Walter said she spoke with Harford County Public Schools Superintendent Robert Tomback and did agree with Wagner that several board members did seem surprised.
"I think the way the board of ed found out about it was not the most appropriate, to be perfectly honest with you," Walter said.
Councilman Bill Martin, however, said the issue is not one that just came out during winter break but had been discussed for some time. He said an SRO had been added in middle schools halfway through the last school year and been transferred to Meadowvale Elementary to see how it would work.
Unfortunately, he said, that officer had to be transferred back to the middle school because of "manpower allocations."
Martin, an eighth-grade teacher, also said SRO's serve a much broader purpose "besides the occasional shootout."
He said middle schools have changed and have children of vastly different backgrounds.
"You've got kids that have a little bracelet because they're still on house arrest sitting next to kids who still believe in Santa Claus," Martin said.
"Bullying is always a factor. You can have all the feel-good campaigns you want," he said. "I have seen kids go bonkers and run the hallway with butane and lighters, screaming, and the SRO is there to get them."
"We're not trying to put an officer in our schools like it's the Wild West. They're not going to walk in there with an M-14 rifle and scare the kids," he said, adding that the city already has an SRO program and is just asking for two more.

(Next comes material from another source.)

Calculated properties

FePO4 [Cmcm] was studied in r2SCAN+U, where its volumetric swelling on lithium uptake equals 9.1 %, its mean lithium intercalation potential equals 3.30 V, its average binding energy E<sub>b</sub> of Li in the voids of the host lattice equals 3.30 eV per atom, its lithium atoms accommodated per host formula unit equals 1 and its energy above competing phases after full Li insertion equals -32 meV/atom.

Within r2SCAN+rVV10, rhombohedral La<sub>2</sub>Ni<sub>2</sub>Se [R-3m, #166] is found to have a volume per atom of 22.9 Å³/atom.

Within DFT-r2SCAN, rhombohedral Fe<sub>2</sub>SiO<sub>4</sub> [R3m, #160] is found to have a calculated E<sub>g</sub>^dir of 0.69 eV.

Within DFT-r2SCAN, triclinic Li<sub>2</sub>FeF<sub>4</sub> [P-1, #2] is found to have a calculated density of 3.45 g cm⁻³, an energy relative to the most stable decomposition products of 50 meV/atom and an E<sub>coh</sub> of 4.41 eV per atom.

"We are a sovereign city, we tax our own citizens, they expect this from us. I urge my council members to support this," he said.
Councilman David Glenn, who has also been active in schools, was not at the meeting but Dougherty read an e-mail on his behalf that strongly supported the amendment.
"This is without a doubt a defining moment for the citizens of Havre de Grace," Glenn said in the letter. "As in any occupation, the one thing you don't want to compromise is safety."
Martin said he thinks Congress will start having serious dialogue about having more SRO's in schools.
"I think it's where the future's heading, personally. I think within the next decade, all schools will have them," he said. "Years ago, we didn't have school nurses. I'm sure people thought back then, how do we afford a nurse at every school? But we do. We afford them because we have to."
"My kids' safety, school nurses and good teachers: it's the biggest bargain we have in America," he said.
Several residents had differing opinions on the amendment.
Hollee Sifford, of Chapel Heights Drive, said she is a mother and has seen an SRO in action.
"He was very effective and he set the precedent for every single SRO who is in this town," she said. "I don't really think arguing over the cost is effective."
"At the end of the day, it's the parents that want to see them [children] come home and teachers who want to teach them," she said.
Another resident, on Market Street, noted Columbine High had a full-time SRO who was unable to stop the shootings.
Dougherty replied that the job description of the SRO has changed since then, and now an SRO is the first line of defense.
Joe Kochenderfer, of Tydings Road, wondered about the difference between SROs and school guards and questioned whether the amendment was precipitated by the Newton shooting.
"It's something that has been in the planning stages for quite some time," Dougherty replied.
Also at the meeting, Lynn Jurkowski was sworn in as planning commission member.
VFW Vice Commander Mary Wilson, Quartermaster Craig Reeling; Chaplain Steve Koester and Adjutant Judge Advocate Russ Levey were among those to receive recognitions.
The council also went into closed session to discuss property acquisition and legal matters.